[Work order]: Beginning with the first line, please return the entries exactly through the line that contains "H2CrO2 & Cmc21", and leave out all later lines.

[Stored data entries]
= = = =

Crystal & Symmetry & System & Functional & Remark & Result & experimental value \\
\hline
wurtzite InSb & P63mc & (11-20) surface, 6.9 Å film & r2SCAN meta-GGA & - & mean distance to the nearest neighbour 2.825 Å; distance between the film's outermost nuclei 5.133 Å; shortest distance between two atoms 2.807 Å & - \\
WSSe & P$\bar{3}$m1, #164 & 2D form, 4-layer slab & HSE06@PBE & - & electron affinity 3.32 eV & - \\
alpha-gallium oxide & - & (0001) face, film thickness 9.0 Å & PBE+D4 & - & computed smallest direct gap 2.962 eV & bulk Ga2O3 (α (corundum), R-3c): smallest direct gap 5.3 eV \\
H2CrO2 & Cmc21 & - & rVV10 & not the ground state; doubtful: the gap is so narrow that the bands may be inverted & hole mass (harmonic mean over directions) 3.097 m_e & - \\
MgScGaO$_4$ & R3m, #160 & (11$\bar{2}$0) face, film thickness 6.6 Å & DFT (PBE) & doubtful: it includes the strain energy of another functional's geometry & surface energy 1.15 J/m² & - \\
Si$_2$GeO$_6$ & C222, #21 & - & vdW-DF-cx & - & computed band gap 4.41 eV & - \\
TaWS$_2$Se$_2$ & P3m1, #156 & neutral tungsten monovacancy, 24-site supercell, all Δμ = 0 relative to the elemental phases & PET-MAD-S 1.6 (machine-learned potential) & doubtful: it includes the strain energy of another functional's geometry & formation energy 4.55 eV & - \\
Sn$_3$ZnO$_4$ & Amm2, #38 & 2D form, 2-layer slab & PBE+D3 & - & mean electron effective mass 0.48 electron masses & - \\
FeCo$_3$Ni$_3$Ge & P4mm, #99 & substitutional aluminum on the iron site, substitution level 1/4 & DFT (PBEsol) & - & lattice constant a 3.516 Å; lattice constant c 6.981 Å; mean distance from the doped site to its 12 nearest neighbours 2.485 Å; change in volume per atom 0.433 % & - \\
CaF2 & Fm-3m & neutral F vacancy, 24-atom cell & HSE06@PBE & - & computed widest gap near the Fermi level 6.888 eV; computed gap between filled and empty levels 1.413 eV; net spin moment of the cell 1 μB; largest spin moment on one atom 0.029 μB & undoped CaF2 (Fm-3m): band gap 12.0 eV \\
t-platinum dibismuthide & - & substitutional germanium on the bismuth site (site 2 of 3), substitution level 1/18 & DFT (PBEsol) & - & substitution energy 0.24 eV & - \\
NbWS$_2$Se$_2$ & - & 2D form & r2SCAN meta-GGA & - & work function 5.97 eV & - \\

First-principles data

DFT-PBEsol gives NiMgKO6I (P312, No. 149) (+3.6% equibiaxial strain in (0001)) a magnetic moment per atom of 0.2 μ_B/atom.
DFT (LDA) predicts that CoRuMo2 (P3m1, No. 156) has a magnetic moment per atom of 0.2 μ_B/atom.
DFT-r2SCAN predicts that spherocobaltite (CoCO3) has a magnetic moment per atom of 0.0 μ_B/atom.
r²SCAN+rVV10 gives SnNiLa2O6 (Fm-3m, No. 225) (under an applied pressure of 10 GPa) a magnetic moment per atom of 0.2 μ_B/atom.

DFT-PBE gives the (10-10) surface of AgHF2 (space group R-3m) (5.6 Å film) a height difference between the highest and lowest nuclei in the film of 4.235 Å and a shortest nearest-neighbor distance of 0.981 Å.

r²SCAN+rVV10 gives ThSc (space group #123) an atomic volume of 28.3 Å3/atom.

PET-OMat-S (machine-learned potential) gives Si5C3 (space group #215) a frequency of the highest optical mode at Γ in the computed cell of 680.2 1/cm.

DFT-PBE predicts that Bi on the Se site in a sheet of TaSe2 (1 out of 24) has a calculated E_LUMO − E_HOMO of 0.000 eV.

Computed values

When gaseous YCl2(OiPr) (name: dichloro(isopropoxo)yttrium) is calculated with ωB97M-V//ωB97X-D3(BJ) (remark: not checked against measurements), the vertical ionization energy is 10.24 eV, the adiabatic ionization energy is 9.41 eV, the vertical electron affinity is 0.83 eV, the adiabatic electron affinity is 1.00 eV and the anion vertical detachment energy is 1.21 eV.
We ran r2SCAN on r2SCAN+rVV10 geometries on an m-ZrO2 (111) slab in vacuum (P21/c, 3 cation layers) (in-plane lattice: relaxed, reference area: as cut, surfaces: bare) (remark: not checked against measurements) and found that its surface energy (mean of both faces) is 1.24 J/m2, its energy relative to the bulk monoclinic (P21/c) phase is 636.6 meV per cation and its magnitude of the difference between its faces' vacuum levels is 0.00 eV.
We ran PBE0-D3(BJ)//ωB97X-D3(BJ) on the gas-phase ligand exchange Mo(CH2CHCH2)Cp(CO)2 + Si2H6 → MoHCp(CO)2 + CH2CHCH2SiH2SiH3 (remark: not checked against measurements) and found that its reaction enthalpy at 298 K is 151.6 kJ/mol.
We ran r2SCAN+rVV10 on rescaled rev-vdW-DF2 geometries on Cl absorbed interstitially just under the Al-terminated (001) surface of CuAl2 (θ phase) (Cl coverage of 1.4 atoms/nm², most favorable site at most 2.15 Å beneath the surface) (remark: the same calculation in rev-vdW-DF2 missed its lab check on pure metals) and found that its absorption energy (Cl taken from gaseous HCl minus ½ H2, negative if exothermic) is 2.69 eV and its energy relative to Cl on the surface is 4.29 eV.
When an O atom (bonded to 1 Si at 1.63 Å and 1 Hf at 1.97 Å with an angle of 137°; bonded to the added Hf; 2.4 Å into the amorphous SiO2 from the interface) at interstitial Hf (charge +2; 1.0 Å into the amorphous SiO2 from the interface) in a stack of m-HfO2(001) on a-SiO2 is calculated with r2SCAN ΔSCF on HSE06 geometries (remark: atoms' shifts narrowly missed their lab check; one small model of the interface; includes a wider rearrangement of the stack; atoms move off their sites), the core-level O 1s binding-energy shift (relative to the same atom without the defect) is -0.53 eV.
When pseudomorphic Ta/Zr(0001) is calculated with RPBE (remark: the same calculation in r2SCAN+rVV10 missed its lab check on wetting; the slab's magnetism may be an artefact), the energy per atom to add monolayer 1 from the unstrained bulk metal (negative if it wets) is 0.97 eV, the energy per atom to add monolayer 2 from the unstrained bulk metal is 0.14 eV, the energy per atom to add monolayer 3 from the unstrained bulk metal is 0.33 eV, the change in surface energy from the first monolayer, against the bulk metal is 1.68 J/m² and the binding energy per atom of the first monolayer against free atoms (positive if bound) is 6.51 eV.
We ran r2SCAN-D4//ωB97X-D3(BJ) on gaseous CHFBr2 (name: dibromofluoromethane) (remark: not checked against measurements) and found that its adiabatic ionization energy (the cation is rearranged) is 10.09 eV, its adiabatic electron affinity (the anion is in loosely held pieces) is 1.21 eV and its anion vertical detachment energy (the anion is in loosely held pieces) is 3.52 eV.
We ran DFT (LDA) on lanthanum-doped wurtzite Al0.67Sc0.33N (8.33% of cation sites) (ε = +3% (biaxial), (0001) film, Al28Sc16La4N48 SQS supercell, collective wurtzite-to-wurtzite inversion via the layered-hexagonal geometry) (remark: the same calculation in r2SCAN+rVV10 missed its lab check; real films switch at far lower fields) and found that its intrinsic coercive field from the path's steepest slope (forward) is 13.0 MV/cm and its intrinsic coercive field from the path's steepest slope (backward) is 13.2 MV/cm.
When a Zn atom (bonded to 4 O; 3.29 Å from the defect) at an O vacancy holding two H (charge +2; as one H on metal and a hydroxyl; the missing O was bonded to 2 In, 1 Ga and 1 Zn; nearest metals Ga at 1.9 Å, Zn at 2.1 Å, In at 2.3 Å, In at 2.5 Å and Zn at 3.3 Å) in a-InGaZnO4 cooled at a rate of 3 × 10¹² K/s is calculated with DFT-r2SCAN (remark: not checked against measurements; a learned potential made the glass; without the cell's charged background, about 0.2 eV higher per unit of positive charge; with the core hole its sign may differ), the initial-state Zn 1s binding-energy shift (relative to its element's mean in the defect-free film) is -0.04 eV and the initial-state Zn 1s binding-energy shift (relative to the same atom without the defect) is 0.15 eV.
We ran PBEsol on rescaled r2SCAN geometries on a substrate-free layer, 0.59 nm thick, parallel to the (101) plane of MoSi2 (space group No. 139) (6 atomic planes, both surfaces ending in Si 0.99 Å above the adjacent Mo plane as cut) (remark: this method missed its lab check on elements' work functions) and found that its work function is 4.99 eV.
When the gas-phase reaction InH2(iPr) → InH3 + propene is calculated with PBE0-D3(BJ) (remark: not checked against measurements), the activation enthalpy at 298 K (one step) is 139.0 kJ/mol and the activation entropy at 298 K and 1 bar (one step) is -13 J/(mol K).
We ran DFT-HSE06 on a Ru-for-W substitution in WO3 (space group No. 14) (remark: a charge may not be stable; a lower state may be missing) and found that its lowest stable charge is -4 e.
We ran r2SCAN molecular dynamics on one impact of a neutral 15 eV Ar atom on rearranged form of amorphous SiO2 with F (incident along the normal, aimed at a point 0.1 Å from the middle of the widest gap between the top atoms, on a line that passes 1.84 Å from F 0.5 Å below the top and 1.56 Å from O 1.2 Å below the top, slab at 0 K) (remark: the total energy wasn't well conserved; one trajectory, not a mean; a learned potential made the glass) and found that its greatest recoil energy of any of the slab's O atoms is 2.40 eV, its greatest recoil energy of any of the slab's Si atoms is 1.42 eV and its greatest recoil energy of any of the slab's F atoms is 1.06 eV.
We ran DFT-PBEsol on Mo (bcc) sigma-5 (210)[001] symmetric tilt boundary containing C (0.89 nm² per solute atom) (remark: only its sign in r2SCAN was checked against measurements) and found that its Rice-Wang change in the work of separation per solute atom (negative if embrittling) (solute left where the cleavage finds it) is 0.19 eV.
We ran PBE0-D3(BJ)//ωB97X-D3(BJ) on the gas-phase reaction e + MoO → O⁺ + Mo + 2e (remark: not checked against measurements) and found that its thermochemical threshold energy at 0 K is 18.87 eV.
We ran DFT-r2SCAN on a Ni interstitial defect in GaN (in the most stable geometry along its diffusion pathway) (remark: a rival form or path lies close; the supercell may bias an open shell's anisotropy; not checked against measurements) and found that its lowest principal value of the elastic dipole (positive if it expands the crystal) (charge +2, Fermi level at the valence band top) is 6.3 eV, its middle principal value of the elastic dipole (positive if it expands the crystal) (charge +2, Fermi level at the valence band top) is 16.1 eV and its highest principal value of the elastic dipole (positive if it expands the crystal) (charge +2, Fermi level at the valence band top) is 16.1 eV.
When a regular Si-Si bond near the interface of SiO2 on Si(001) (model 3) (1.5 Å into the Si from interface 1, at a site bonded to 1 O + 3 Si, Fermi level at the VBM of Si) is calculated with DFT-HSE06 (remark: one site in one model; not checked against measurements), the formation energy from the neutral site as built (charge +2) is 1.39 eV and the formation energy from the neutral site as built (charge 0) is 0.00 eV.
When substitutional N at the O site in a-InGaZnO with In:Ga:Zn = 1:4:1 (at an O site with original Ga–O bond lengths of 1.83, 1.92 and 2.15 Å) is calculated with DFT-r2SCAN (remark: a learned potential made the glass; not checked against measurements, and a related check on crystals missed; the RPA puts such levels lower in energy; one site in one model; includes a lasting rearrangement of the glass), the transition level below conduction band (+1/-1) is 0.93 eV.
We ran DFT-HSE06 on O-site Cl in amorphous Ga-Zn mixed oxide ([Ga]:[Zn] = 5:1) (at an O site with original Ga–O bond lengths of 1.87, 1.93 and 1.95 Å) (remark: a learned potential made the glass; not checked against measurements; one site in one model; includes a lasting rearrangement of the glass) and found that its transition level below conduction band (+1/-1) is -0.02 eV.
We ran PBE0-D3(BJ) on gaseous ZrFCl3 and found that its Zr-F distance (centre to ligand) is 1.873 Å, its Zr-Cl distance (centre to ligand) is 2.323 Å, its intrinsic atomic orbital charge on the central Zr is 1.46 e and its Bader charge on the central Zr is 2.48 e.
We ran PBEsol (partly with r2SCAN force constants) + T-matrix and Boltzmann transport on Pd on Si's site in 3C-SiC (space group F-43m) (charge +2, no free-carrier scattering, 1e20 defects/cm³) (remark: the same calculation in r2SCAN missed its lab check on dopants that give free carriers; the defect's scattering is probably a little low; from a small supercell, whose images affect the defect strongly) and found that its mean phonon-defect scattering rate (2 THz) is 1.2 ns⁻¹, its mean phonon-defect scattering rate (3 THz) is 16 ns⁻¹, its mean phonon-defect scattering rate (4 THz) is 550 ns⁻¹, its mean phonon-defect scattering rate (6 THz) is 67 ns⁻¹, its mean phonon-defect scattering rate (8 THz) is 88 ns⁻¹ and its mean phonon-defect scattering rate (12 THz) is 100 ns⁻¹.
When the reaction HCl* → Cl* + H* on Si-terminated C54-TiSi2(111) precovered with 10.3 Cl per nm² (surface cell area 1.36 nm²) is calculated with rev-vdW-DF2 (remark: not checked against measurements; the surface itself rearranges; the layer rearranges into a lower form than its reference; an adsorbed state may be short-lived; the layer has a lower arrangement that the search missed; may include a further rebuilding of the surface), the reaction energy (each species adsorbed separately) is -0.68 eV.
When the reaction CH2NH* → CH2N* + H* on Ru(10-11) is calculated with r2SCAN+rVV10//rev-vdW-DF2 (remark: the same calculation in rev-vdW-DF2 missed its lab check), the activation barrier from the adsorbed reactant is 1.15 eV and the energy of the transition state relative to the gas-phase reactant is -1.55 eV.
When the reaction OH(surface) + 1/2 Br2(g) → Br(surface) + 1/2 O2(g) + 1/2 H2(g) on hydroxylated monoclinic HfO2(-111) with terminal and bridging OH coverages of 2.3 and 2.3 per nm², in which 0.8 OH per nm² have been replaced by Br (1.31 nm² surface cell) is calculated with r2SCAN+rVV10 (remark: not checked against measurements), the mean reaction energy (from zero up to this coverage) is 1.29 eV.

= = = =

[Response area]:
Crystal & Symmetry & System & Functional & Remark & Result & experimental value \\
\hline
wurtzite InSb & P63mc & (11-20) surface, 6.9 Å film & r2SCAN meta-GGA & - & mean distance to the nearest neighbour 2.825 Å; distance between the film's outermost nuclei 5.133 Å; shortest distance between two atoms 2.807 Å & - \\
WSSe & P$\bar{3}$m1, #164 & 2D form, 4-layer slab & HSE06@PBE & - & electron affinity 3.32 eV & - \\
alpha-gallium oxide & - & (0001) face, film thickness 9.0 Å & PBE+D4 & - & computed smallest direct gap 2.962 eV & bulk Ga2O3 (α (corundum), R-3c): smallest direct gap 5.3 eV \\
H2CrO2 & Cmc21 & - & rVV10 & not the ground state; doubtful: the gap is so narrow that the bands may be inverted & hole mass (harmonic mean over directions) 3.097 m_e & - \\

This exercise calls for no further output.